> _Directions_
Please decide whether each statement agrees with the exercise sheet below, answering yes or no and quoting the words of the sheet that decide it. (a) The first exercise is worth 1 point. (b) Finding the eigendecomposition of M is worth 4 points. (c) The matrix built by stacking all training vectors is also called the design matrix.

1. Orthogonal vectors (1 point)

Let $a, b$ be non-zero vectors in $R^n$ . Show that $a^T b$ = 0 if and only if a and b are orthogonal vectors (i.e. angle between them equals $\frac{\pi}{2} + k \pi$ radians).

Hint: be careful to prove 2 directions: 1.) $a^T b$ = 0 $\implies$ orthogonality and 2.) orthogonality $\implies$ $a^T b$ = 0.

2. Interpretation of matrix multiplication (2 points)

Let $A=\begin{bmatrix} 2 & 4 \\ 4 & 2 \\ 2 & 0 \end{bmatrix} \ \ \ \ B=\begin{bmatrix} 0.6 & -0.8 \\ 0.8 & 0.6 \end{bmatrix}$ a. Are the column vectors of B orthogonal? Orthonormal? Is B a rotation matrix? Justify your answers.(0.5 points)

b. Calculate $A \cdot B$ . (0.5 points)

c. What is the interpretation of a matrix multiplication, when the column vectors of B are orthonormal (you may want to draw a simple picture visualizing row vectors of A and column vectors of B, but you don't need to submit it)? (1 point)

3. Property of $X^T X$ matrix (1 point)

Let $X \in R^{m×n}$ be a matrix obtained by stacking all training vectors (also called "design matrix"), like in the lecture. Obviously, it can be an arbritrary matrix. However a covariance matrix $C = X^T X$ has some interesting properties, namely it is always a positive semidefinite matrix ( $v^T Cv \geq 0$ for all non-zero $v \in R^n$ ). Prove this statement.

Hint: $v^T C v$ can be represented as a squared norm of some vector.

4. Eigendecomposition (4 points)

Consider the following matrix: $M=\begin{bmatrix} 1 & -1 & 0 \\ -1 & 2 & -1 \\ 0 & -1 & 1 \end{bmatrix}$ Is the matrix M:

a. Symmetric? What does it imply for its eigendecomposition? (0.5 points)

b. Singular? What does it imply for its eigendecomposition? (0.5 points)

c. Find the eigendecomposition of M (3 points).

5. Rayleigh-Ritz principle (3 points)

On the lecture we saw that the exact solution for decoding matrix D in PCA problem is a matrix that contains the $l$ eigenvectors corresponding to the largest eigenvalues of $X^T X$ , where X is a design matrix. But where does it come from?

> _Extracted material_
A two-dimensional structure of InGaSeTe [P3m1, #156] (1L) was studied in HISS (remark: doubtful), where its E$_{vac}$ − E$_{VBM}$ equals 5.98 eV. Within hybrid DFT (HSE06), the (010) surface of Cd4ZnS3Se2 [Cm] (6.2 Å film) is found to have a surface energy γ of 0.38 J/m2.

First-principles data

Within hybrid DFT (HSE06), the (100) surface plane of LuB2C (Pbam) (13.3 Å thick film) (remark: doubtful: it includes the strain energy of another functional's geometry) is found to have a specific surface energy of 2.79 J m⁻². Within hybrid DFT (HSE06), a Ca-for-Yb substitution in Pd4Yb3 (R-3) (1 of 12 replaced) is found to have an average DOS within approximately ±0.4 eV of the Fermi level of 0.595 states/eV per atom. Within DFT-PBEsol, Sn substituting for S in chalcopyrite AgAlS2 (I-42d) (12.5% Sn) is found to have a length of lattice vector c of 10.45 angstrom, a mean dopant-site bond length (CN = 4) of 2.648 angstrom and a change in average atomic volume of 2.813 %. S substituting for Se in a sheet of SbSeCl (1 in 10) was studied in hybrid DFT (HSE06), where its calculated widest DOS gap near the Fermi level EF equals 1.930 eV and its calculated occupied-unoccupied gap equals 1.930 eV. Within DFT (LDA), the (001) surface plane of MoZr2Si6 (C222) (20.0 Å thick film) is found to have a workfunction of 3.76 eV. A neutral Hf vacancy in Hf4CuSi (P4/mcc) (24-atom cell, from the pure elements) was studied in MACE-MPA-0 (machine-learned potential), where its defect formation enthalpy ΔHf equals 2.98 eV. Within r2SCAN+rVV10, WNb5C2N4 (Imm2) is found to have an average DOS within approximately ±0.4 eV of the Fermi level of 0.308 states/eV per atom. Within r2SCAN+D3(BJ), Ti2NAs (R3m) is found to have an average DOS within approximately ±0.2 eV of the Fermi level of 0.181 states/eV per atom and a mean magnitude of the group velocity on the Fermi surface of 3.914 10⁵ m/s. The (001) surface of BaPdZn2 (Cmcm) (15.1 Å film) was studied in r2SCAN+SOC, where its average DOS within approximately ±0.2 eV of the Fermi level equals 0.495 states/eV per atom. Within MACE-MPA-0 (machine-learned potential), a K-for-Ba substitution in Sn4Ag3AuBa2 (C222) (1 of 6 replaced) is found to have a ΔE_sub of 1.47 eV. Nb substituting for Ti in ZrTi2N (Cmmm) (1 in 18) was studied in DFT-PBEsol, where its average DOS within approximately ±0.4 eV of the Fermi level equals 0.589 states/eV per atom. Within SOGGA, a neutral In-on-Ag antisite (site 3 of 10) in SnIn3Ag10Sb2 (Pm) (calculated in a cell of 32 atoms) is found to have an average DOS within approximately ±0.4 eV of the Fermi level of 0.333 states/eV per atom.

Crystal  Case  Functional  Result
hydroxylated α-quartz SiO2(0001) (9.7 geminal silanols/nm²)  etch step (*O)Si(OH)3 + H2O(g) + H2O(g) → *OH + H2O(g) + Si(OH)4(g) (H2O breaking the last Si-O back bond, with a second H2O as the proton's relay; once the site has reacted with 1 H2O), simulation cell of 1.44 nm²  r²SCAN+rVV10  Si-O distance at the transition state (a bond that the reaction forms) 1.70 Å; O-H distance at the transition state (a bond that the reaction forms, shorter of two) 1.04 Å; O-H distance at the transition state (a bond that the reaction forms, longer of two) 1.30 Å; O-H distance at the transition state (a bond that the reaction breaks, shorter of two) 1.15 Å; O-H distance at the transition state (a bond that the reaction breaks, longer of two) 1.44 Å; silicon–oxygen separation in the transition state for the bond that breaks 1.96 Å
Si(111):Cl (1 Cl per top Si)  etch step (*Si)3SiCl + MeOH(g) → (*Si)3Si(OCH3) + HCl(g) (MeOH replacing Cl), simulation cell of 1.15 nm²  r²SCAN+rVV10  Si-O distance at the transition state (a bond that the reaction forms) 1.86 Å; Cl-H distance at the transition state (a bond that the reaction forms) 1.87 Å; oxygen–hydrogen separation in the transition state for the bond that breaks 1.02 Å; silicon–chlorine separation in the transition state for the bond that breaks 2.67 Å
β-Si3N4(0001) with 6.0 NH2 and 6.0 NH per nm²  etch step (*N)2(*NH)SiH + H2O(g) → (*N)2SiH(OH)···*NH2 (H2O adding across the Si-N back bond (to *NH)), 1.50 nm² cell  r²SCAN+rVV10  Si-O distance at the transition state (a bond that the reaction forms) 2.01 Å; N-H distance at the transition state (a bond that the reaction forms) 1.28 Å; oxygen–hydrogen separation in the transition state for the bond that breaks 1.18 Å; lower bound on the wavenumber of the unstable (imaginary) mode at the TS 968 cm-1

r2SCAN gives NaBa4B3N6 (Im-3m) a shear modulus G of 32 GPa and an E-modulus of 83 GPa. r2SCAN gives Li₈PtO₆ (R-3) a shear modulus G of 68 GPa and an E-modulus of 168 GPa. r2SCAN gives CaNi₂Ge₂ (I4/mmm) a shear modulus G of 45 GPa and an E-modulus of 117 GPa. r2SCAN gives Fe₆Ga₂B (P-62m) a shear modulus G of 78 GPa and an E-modulus of 202 GPa. r²SCAN+U gives Sr₂Ru₃O₈ (C2/m) a shear modulus G of 29 GPa and an E-modulus of 80 GPa. r²SCAN+rVV10 gives defect chalcopyrite mercury indium selenide a shear modulus G of 16 GPa and an E-modulus of 41 GPa. r²SCAN+U+rVV10 gives ScCrO3 (Pnma) a shear modulus G of 109 GPa and an E-modulus of 280 GPa. r2SCAN gives Ti₃Ni₃Zn₂Ga (Amm2) a shear modulus G of 71 GPa and an E-modulus of 184 GPa. r2SCAN gives α-alumina a shear modulus G of 164.9 GPa and an E-modulus of 407 GPa. Measurements on it find a shear modulus of 163 GPa (corundum, polycrystal, 298 K) and a Young's modulus of 400 GPa (corundum, ceramic, sintered). r2SCAN predicts that cubic perovskite KPaO₃ has a shear modulus G of 68 GPa and an E-modulus of 176 GPa. r2SCAN gives SrSi₆N₈ (Imm2) a shear modulus G of 109 GPa and an E-modulus of 268 GPa. r2SCAN predicts that ordered MgSe₀.₇₅S₀.₂₅ (R3m) has a shear modulus G of 18 GPa and an E-modulus of 50 GPa. r²SCAN+U predicts that Ba4FeNbO8 (Cmmm) has a shear modulus G of 53 GPa and an E-modulus of 136 GPa. r2SCAN predicts that Mg₃(BO₃)(OH)₂F (Pm) has a shear modulus G of 65 GPa and an E-modulus of 165 GPa. r2SCAN predicts that Th₃Co₂Tl₂ (Cmmm) has a shear modulus G of 30 GPa and an E-modulus of 81 GPa. r²SCAN+U predicts that Fe7(AsO4)6 (P-1) has a shear modulus G of 47 GPa and an E-modulus of 122 GPa. r2SCAN predicts that BaPtH₆ (R-3m) has a shear modulus G of 10 GPa and an E-modulus of 28 GPa. r2SCAN gives cubic SrMn₇O₁₂ a shear modulus G of 91 GPa and an E-modulus of 238 GPa. r2SCAN gives MnFeGa (P63/mmc) a shear modulus G of 80 GPa and an E-modulus of 204 GPa. r²SCAN+U predicts that Mn₄OF₆ (P4₂/nmc) has a shear modulus G of 40 GPa and an E-modulus of 108 GPa. r2SCAN gives Ca₄Hf₄O₁₁ (Pm) a shear modulus G of 90 GPa and an E-modulus of 225 GPa. r2SCAN gives V₁₃Rh₃ (Pm-3m) a shear modulus G of 83 GPa and an E-modulus of 223 GPa. r2SCAN predicts that CaCd2P2 (P-3m1) has a shear modulus G of 38 GPa and an E-modulus of 95 GPa. r2SCAN predicts that ZnGa2SiAs4 (I-42m) has a shear modulus G of 48 GPa and an E-modulus of 119 GPa. r2SCAN predicts that ZnAl₂Se₂S₂ (Imma) has a shear modulus G of 44 GPa and an E-modulus of 113 GPa. r2SCAN gives Li₂CuAl (F-43m) a shear modulus G of 37 GPa and an E-modulus of 91 GPa. r2SCAN gives BaSrY4O8 (Pmc21) a shear modulus G of 66 GPa and an E-modulus of 167 GPa. r2SCAN gives CuAu-I-type GaSb₀.₅As₀.₅ a shear modulus G of 39.8 GPa and an E-modulus of 98 GPa. r2SCAN gives calcium metavanadate (C2/m) a shear modulus G of 43 GPa and an E-modulus of 104 GPa. r2SCAN gives LaFe₄Sb₁₂ (Im-3) a shear modulus G of 63 GPa and an E-modulus of 146 GPa. In the lab, it shows a shear modulus of 57 GPa (skutterudite, 298 K, 99% dense) and a Young's modulus of 141 GPa (skutterudite, 298 K, 99% dense). r2SCAN predicts that Ag₃Ni₃TeO₈ (C2/m) has a shear modulus G of 28 GPa and an E-modulus of 77 GPa. r²SCAN+rVV10 predicts that Sr(OH)2 (Pnma) has a shear modulus G of 24 GPa and an E-modulus of 62 GPa.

Calculations on monoclinic Co-Pd compound CoPd [Pm] with GGA-PBEsol yield a minimum first-shell distance around Co of 2.459 Å and a first-shell Co bond distance (max.) of 2.800 Å.

Calculations on orthorhombic yttrium lutetium zirconium oxide YLuZr2O7 [Imma] with GGA-PBEsol (remark: without LO-TO splitting) yield a highest-frequency Γ mode without LO–TO splitting of 772 cm⁻¹.

With GGA-PBEsol, we obtain for monoclinic yttrium aluminum nitride YAlN2 [C2] a hole effective mass (harmonic mean over directions) of 0.457 m0.

With GGA-PBEsol, we obtain for trigonal Ca2AsCl [P3m1] a C33 of 66.97 GPa, a C44 of 3.76 GPa and a Poisson's ratio ν_H in the Hill approximation of 0.368.

With LDA, we obtain for hexagonal hafnium zirconium nitride HfZrN2 [P-6m2] (remark: doubtful) an avg. Fermi velocity v_F of 4.925 10⁵ m/s.

With PBE+D3(BJ), we obtain for hexagonal molybdenum rhenium sulfide Mo3ReS8 [P-6m2] (+1.6% biaxial strain parallel to (0001)) an electronic density of states near the Fermi level (within about 0.4 eV) of 0.277 states/eV per atom, a ΔE vs. the undeformed cell of 5.534 meV atom⁻¹ and an average in-plane normal stress (+ tensile, − compressive) of 3.176 GPa.

Calculations on tetragonal SnCoPF [P4/mmm] with GGA-PBE (remark: without LO-TO splitting) yield a highest-frequency Γ mode without LO–TO splitting of 353 cm⁻¹.

Calculations on monoclinic gallium aluminum oxide GaAlO3 [Cm] (pressurized to 20 GPa) with GGA-PBE (remark: doubtful: the result may have an error that comes from the set-up or the analysis) yield a first-shell Ga bond distance (max.) of 2.082 Å.

With GGA-PBEsol, we obtain for NiCo2AgAl2 [P-4m2] a mass density of 6.260 g/cm³, an average nearest-neighbor distance ⟨d_NN⟩ of 2.419 Å, a unit cell dimension a of 3.663 Å, a c-axis length of 13.38 Å and an average distance from the Ag site to its 10 nearest neighbors of 2.801 Å.

With GGA-PBEsol, we obtain for InAl2As2Bi [P3m1] a lowest optical phonon frequency at Γ (imaginary shown as negative) of 22.91 cm⁻¹.

Calculations on monoclinic Pb2Ge2S3Se3 [C2/m] with LDA yield an electronic density of states near the Fermi level (within about 0.2 eV) of 0.421 states/eV per atom.

Calculations on orthorhombic Li2AgAuPd2O4 [Pmm2] (+1% biaxial strain parallel to (100)) with GGA-PBE (remark: doubtful: the gap is so narrow that the bands may be inverted) yield an electron effective mass m* of 0.76 m0.

With GGA-PBEsol, we obtain for AgCuAl3 [P3m1] (-2.4% biaxial strain in the (0001) plane) a unit cell dimension a of 4.128 Å, a c-axis length of 15.81 Å, a mass density of 5.388 g/cm³, an average nearest-neighbor distance ⟨d_NN⟩ of 2.508 Å, a minimum first-shell distance around Al of 2.452 Å and a first-shell Al bond distance (max.) of 3.207 Å.

In experiments on InAs0.50Sb0.50 (alloy, zinc blende, F-43m), the band gap is 0.11 eV (film, 5 K, magneto-infrared transmission). Calculations on tetragonal In2SbAs [P-4m2] with r²SCAN yield a calculated E_gap of 0.00 eV.

Calculations on cubic tin nitride Sn3N4 [I-43d] with GGA-PBE yield an electron effective mass m* of 0.14 m0.

With LDA, we obtain for EuAgBi [P63/mmc] a magnetic moment of 2.32 μ_B/atom.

> _Response to this exercise_
(a) Yes: "1. Orthogonal vectors (1 point)"
(b) No: "c. Find the eigendecomposition of M (3 points)."
(c) Yes: 'obtained by stacking all training vectors (also called "design matrix")'